Transcript of the opening statement by Prime Minister Noda at press conference on August 24 (Excerpt: only on the Takeshima related matter)



On August 10, ROK President Lee Myung-bak set foot on Takeshima. I expressed my regret at this incident at a press conference on the day when the relevant draft laws of the comprehensive reform were made into laws, and afterwards we lodged a protest through diplomatic channels.


There is no doubt about the fact that Takeshima is Japan’s territory in light of the historical facts and based upon international law. During the early period of the Edo era, Takeshima was being utilized under the license from the Shogunate. Japan established the sovereignty by the mid 17th century at the latest. Later, we incorporated Takeshima into Shimane Prefecture by a Cabinet decision in 1905, reaffirming Japan’s intention to claim the sovereignty.


The ROK side insists that it had established its effective control over Takeshima before Japan, but the wording of the documents the ROK refers to is ambiguous, and ROK has no unequivocal proof that supports its argument.


After the World War II, in the process of drafting the San Francisco Peace Treaty, the ROK requested that Japan renounce Takeshima, but the U.S. rejected the request. Notwithstanding these circumstances, after the War, ROK unilaterally installed illegal “Syngman Rhee Line,” and began illegally occupying Takeshima by force.


The issue of Takeshima should not be discussed in the context of “understanding of history”; it is the problem of whether ROK’s act of unilateral occupation is consistent with “law and justice of the international community.” The ROK side may have its own case on Takeshima.  By making its case on what one country believes as “just” unilaterally, however, does not guarantee constructive discussions among two countries with different opinions.


The best way to deal with an international dispute is, in light of “law and justice” of the international community, to argue before the International Court of Justice and bring it to a conclusion.
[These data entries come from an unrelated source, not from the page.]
Simulation summary

Task: estimate the rVV10 result for Sn3PtS4Se2Te2 in P1.
Answer: lowest ω_opt(Γ) (< 0 if imaginary) 52.44 cm^-1

Task: estimate the LDA result for Pt5Au in P4/mmm (at 15 GPa).
Answer: DOS near E_F (about ±0.2 eV) 1.378 states/eV per atom

Task: estimate the WC result for intermetallic TiFeNiAl in No. 216 ((001)-plane biaxial strain: +4.5%).
Answer: total magnetic moment per atom 0.1 Bohr magnetons per atom

Task: estimate the HISS result for Nb2CrMn in Fm-3m (+1% uniaxial strain along [001]) (remark: without LO-TO splitting).
Answer: highest phonon wavenumber at q = 0 (without LO–TO splitting) 294 cm^-1

Q: What does TM give for Hf₂TaSe₃Te₃ in No. 156 ((0001)-plane biaxial strain: -1.5%)?
A: The DOS near E_F (about ±0.2 eV) is 0.429 states/eV per atom.

Q: What does optB88-vdW give for RhRu in Pm-3m?
A: The DOS near E_F (about ±0.2 eV) is 2.043 states/eV per atom, the Fermi-surface average of v_F is 3.068 10⁵ m/s, the spin polarization P close to the Fermi level is -19.12 % and the largest single-site spin moment (m_max) is 0.434 μB.

Q: What does r2SCAN+D3(BJ) give for Se in C2/m?
A: The lowest ω_opt(Γ) (< 0 if imaginary) is -48.53 cm^-1.

Q: What does HSE06 give for scandium copper tin sulfide (ScCuSnS₃) in No. 36?
A: The calculated band gap E_g is 2.0 eV.

Q: What does PET-OMAD-S+D3(BJ) (machine-learned potential) give for indium monosulfide (InS) in No. 166 ((0001)-plane biaxial strain: -1%) (remark: without LO-TO splitting)?
A: The highest phonon wavenumber at q = 0 (without LO–TO splitting) is 313 cm^-1.
Experiment gives unstrained InS (Pnnm) a highest zone-centre phonon of 317.6 cm⁻¹ (single crystal, 300 K, Raman scattering).

Task: estimate the HSE06 result for titanium vanadium molybdenum carbide (Ti₂VMoC₄) in No. 10.
Answer: calculated band gap E_g 0.0 eV

Q: What does HSE06 give for ordered Cd₀.₅Zn₀.₅Te in No. 26 (sheared by +1.5% between the [100] and [001] axes)?
A: The calculated E_g (direct) is 1.809 eV.

Task: estimate the PBEsol+SOC result for intermetallic IrNi₂Ag in No. 166.
Answer: DOS near E_F (about ±0.2 eV) 1.244 states/eV per atom

Task: estimate the LDA result for Mg₂Zn₂S₃Te in No. 156.
Answer: calculated band gap E_g 0.0 eV

Task: estimate the PBEsol result for intermetallic MgCo₅ in No. 189 (in the MgRh₅ lattice).
Answer: DOS near E_F (about ±0.2 eV) 1.448 states/eV per atom and spin polarization P close to the Fermi level -78.52 %

Task: estimate the SCAN result for NiGaSb in R-3m.
Answer: calculated band gap E_g 0.0 eV

Q: What does MACE-MPA-0 (machine-learned potential) give for SnGeMnTe₄ in No. 8?
A: The K_0 is 31 GPa.

Q: What does PBEsol give for CdPb2Se3 in P-3m1?
A: The K_0 is 59 GPa.

Q: What does TM give for WFe4 in I4/mmm?
A: The DOS near E_F (about ±0.2 eV) is 0.618 states/eV per atom, the spin polarization P close to the Fermi level is 21.41 % and the largest single-site spin moment (m_max) is 2.507 μB.

Q: What does PET-OMAD-S (machine-learned potential) give for intermetallic Pt₂Cu₅Ag in No. 139 (remark: doubtful: the cell and its end members may not have kept one structure)?
A: The ΔE_mix vs. Pm3̄m PtCu₃ and Pm3̄m PtAg₃ is 42.35 meV per atom.

Task: estimate the PBEsol result for Cd₂Zn₃S₂Te₃ in No. 160.
Answer: ΔH_f -0.5 eV atom⁻¹

Q: What does PET-MAD-S 1.6 (machine-learned potential) give for intermetallic BaMgAg₂Zn in No. 44?
A: The K_0 is 41 GPa.

Q: What does LDA give for CdLa2PbO6 in R3?
A: The volume per atom is 15 Å³ per atom.

Q: What does HSE12 give for BaLaZn2In2 in P-3m1?
A: The calculated band gap E_g is 0.0 eV.

Task: estimate the HSE06 result for intermetallic Zr₄Ag₄AlGa₃ in No. 44.
Answer: DOS near E_F (about ±0.4 eV) 0.489 states/eV per atom

Q: What does HSE06+D3(BJ) give for 1T-niobium ditelluride?
A: The volume per atom is 24 Å³ per atom.
In experiments on NbTe2 (C2/m), the volume is 26.20 Å³/atom (diffraction).

Task: estimate the LDA result for ordered PtGe₀.₅Si₀.₅ in No. 31 (in the Ni₂GeSi lattice).
Answer: DOS near E_F (about ±0.4 eV) 0.209 states/eV per atom

Q: What does MACE-MPA-0 (machine-learned potential) give for strontium palladium gold silicide (SrPdAuSi₂) in No. 119 (+2.4% axial strain in the [110] direction)?
A: The strain energy E_s is 2.133 meV per atom and the uniaxial normal stress (compression negative) is 1.424 GPa.

Task: estimate the LDA result for K₄SnGeSe₂Te₂ in No. 6.
Answer: ΔH_f -0.8 eV atom⁻¹

Q: What does r2SCAN give for Zr4Ta4AgAu3 in I4mm?
A: The ΔH_f is -0.3 eV atom⁻¹.

Q: What does r2SCAN+rVV10 give for Sn₃WS₆Se₂ in No. 156?
A: The ΔH_f is -0.5 eV atom⁻¹.

Q: What does HSE06 give for GeSc₂Se₄ in No. 160?
A: The calculated band gap E_g is 0.5 eV.

Task: estimate the r2SCAN result for CaB₂ZrO₆ in No. 167.
Answer: volume per atom 11 Å³ per atom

The Government of Japan will continue to strenuously make the case to ROK that settling this dispute based on international law stands to reason.


Also, in accordance with the intended meaning of the resolution presented by the Diet today, the GOJ intends to strengthen activities to send out information on the position of Japan on Takeshima abroad and review how to enhance the whole of government readiness regarding the Takeshima sovereignty issue.